I recently read a message on FF from a woman who wondered if she should giver her daycare provider an extra day off after a paid vacation. Being a home daycare provider I naturally weighed in (oddly enough, I was one of the few that said no, she shouldn't give her daycare provider the day off....but anywho...)
At one point another daycare provider said what most daycare providers feel....if you are at home why would you even consider sending your child to daycare - they want to be at home with you, not with us. And under other circumstances my reply would have been the same but because they would have been on holidays for the two weeks prior they are spending that time together and I and totally understand wanting a day to yourself.
Shortly after another daycare provider (I use that term loosely in this case) piped in with her thoughts which basically consisted of slamming any working parent for being neglectful and selfish and continuing on with how she basically raises other people's kids for them, all the while complaining about the job. It's ironic actually, if it weren't for those neglectful, selfish people she wouldn't have a job.
In short, she gives those of us who take this job seriously a bad name.
All of this started another of my favorite Mommy wars. It's the Working Mom vs Stay at Home Mom war - who is a better mother and who loves their kids more.
I'm very fortunate to have been on both sides of this fence. I've been (and will be again soon) a working mom (for the sake of this post 'working mom' refers to those who work outside of the home because yes, I acknowledge that EVERY mom is a working mom - some just don't get paid for their hard work - at least not in cash) and I've been a stay at home mom. And I've loved both and I've hated both. But the thing is, as a working mom or a stay at home mom I've been the same mom. I love my kids the same. I discipline the same. I worry the same. I was blessed to be able to be home with Mary and Connor both until they were nearly 3 and home with Emily from the time she was 3. I wouldn't trade that time for anything. I also know that that's not a reality for all mom's, no matter how much they might want it. Desperate want doesn't pay the mortgage or put food on the table.

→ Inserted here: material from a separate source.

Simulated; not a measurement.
{"formula": "ScMnRhPd", "space_group": "F-43m", "property": "relaxed structure and formation energy", "method": {"name": "r²SCAN", "program": "dft", "known_error": "On magnetic metals in our tests, it missed measured formation enthalpies by 0.08 eV per atom and volumes by 2% on average. Its competing phases and elements may have used any of our builds. Put on one zero, their energies agreed within 0.13 meV per atom in nine of ten, but about one magnetic run in fifty ended in another state."}, "notes": ["A learned potential took the relaxation's first steps, and DFT finished it. No distortion of lower symmetry was looked for, except any that an order of spins or orbitals brings, so the crystal may be unstable against one.", "The hull is built from a list of measured and predicted phases of these elements, in the same method. Most of those were relaxed by a learned potential and then loosely by DFT, which in a few left the potential's cell as it was.", "In our tests the cohesive energies of 22 transition metals missed by 0.4 eV per atom on average, and a compound carries its elements' errors in proportion.", "The states at the Fermi level are averaged over about 0.1 eV.", "Our list of phases has no other structure of this formula, so none was compared.", "r²SCAN can give a metal moments that are too large, or that the real one lacks, and can choose the wrong order."], "values": {"formation_energy_eV_per_atom": -0.756, "energy_above_hull_meV_per_atom": 53, "cohesive_energy_eV_per_atom": 4.96, "band_gap_eV": 0.0, "states_at_fermi_level_per_eV_per_atom": 0.39, "unenhanced_sommerfeld_coefficient_mJ_per_K2_per_mol_of_atoms": 0.93, "density_g_per_cm3": 8.15, "volume_Å3_per_atom": 15.75, "magnetic_order": "ferromagnetic", "kind_of_order_is_decided_in_this_method": true, "net_moment_μB_per_formula_unit": 4.61, "dimensions_of_bonding": 3, "is_polar": false, "nearest_neighbours_Å": {"Mn–Rh": 2.74, "Sc–Pd": 2.74, "Sc–Rh": 2.74}, "neighbours": {"Sc": "4 Rh at 2.74 Å, 4 Pd at 2.74 Å and 6 Mn at 3.16 Å", "Mn": "4 Rh at 2.74 Å, 4 Pd at 2.74 Å and 6 Sc at 3.16 Å", "Rh": "4 Mn at 2.74 Å, 4 Sc at 2.74 Å and 6 Pd at 3.16 Å", "Pd": "4 Sc at 2.74 Å, 4 Mn at 2.74 Å and 6 Rh at 3.16 Å"}, "lowest_mixture_of_other_formulas": [{"formula": "MnPd", "space_group": "P4/mmm", "share_of_atoms": 0.5, "formation_energy_eV_per_atom": -0.544, "structure_is_from": "the Materials Project"}, {"formula": "ScRh", "space_group": "Pm-3m", "share_of_atoms": 0.5, "formation_energy_eV_per_atom": -1.075, "structure_is_from": "the Materials Project"}], "energy_above_that_mixture_meV_per_atom": 53}, "structure": {"cell": {"a": 6.317}, "sites": [["Sc", "4a", 0, 0, 0], ["Mn", "4b", 0.5, 0.5, 0.5], ["Rh", "4c", 0.25, 0.25, 0.25], ["Pd", "4d", 0.75, 0.75, 0.75]], "relaxed_in": "r²SCAN", "before_relaxation": {"source": "a calculated one from the Alexandria database", "space_group": "F-43m", "cell": {"a": 6.345}, "sites": [["Sc", "4a", 0, 0, 0], ["Mn", "4b", 0.5, 0.5, 0.5], ["Rh", "4c", 0.25, 0.25, 0.25], ["Pd", "4d", 0.75, 0.75, 0.75]]}}, "notes_on_the_results": {"notes": ["The formation energy is relative to hcp Sc (ferromagnetic in r²SCAN, unlike the real metal; the moments lower that metal by about 40 meV per Sc atom), antiferromagnetic δ-Mn (lower in r²SCAN than its usual form), fcc Rh and fcc Pd (ferromagnetic in r²SCAN, unlike the real metal; the moments lower that metal by about 10 meV per Pd atom)."]}, "run_times": {"relaxation_and_ground_state": ["The learned potential PET-OMat, first guess at the structure, which DFT may not use (4 atoms): 11 s on 4 vCPUs (AMD EPYC).", "r²SCAN single point, 7 runs (spin-polarised): from 6 s (4 atoms, 5×5×5 k-mesh) to 50 s (8 atoms, 720 k-points) on 4 vCPUs, summing to 2.1 min.", "r²SCAN single point, 2 runs (16 atoms, 256 k-points, spin-polarised, light settings): 17 to 19 s each on 16 vCPUs (AMD EPYC).", "r²SCAN relaxation (4 atoms, 9×9×9 k-mesh, spin-polarised, 4 steps): 11 s on 4 vCPUs (AMD EPYC).", "r²SCAN relaxation, 2 runs (spin-polarised): 9 s (4 atoms, 15×15×15 k-mesh, 3 steps) and 24 s (8 atoms, 720 k-points, 5 steps) on 16 vCPUs (AMD EPYC).", "r²SCAN single point with band energies (4 atoms, 15×15×15 k-mesh, bands at 132 k-points, spin-polarised): 28 s on 4 vCPUs (AMD EPYC).", "Together these used 30 vCPU-minutes."]}}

I'm also thrilled to be going back to work. Connor will benefit greatly from being away from me and going to daycare - it will do wonders for his emotional development and it will do wonders for my self esteem and sense of self worth.
I truly enjoy reading this threads on the message board where one mom judges another for her choices. It's even better when it becomes a pissing match about who is the better mom. Occasionally I'll throw my hat in too but for the most part, I just love reading other people's drama. It reminds me that I'm normal.
And working mom or stay at home mom...I'm a damn good mom.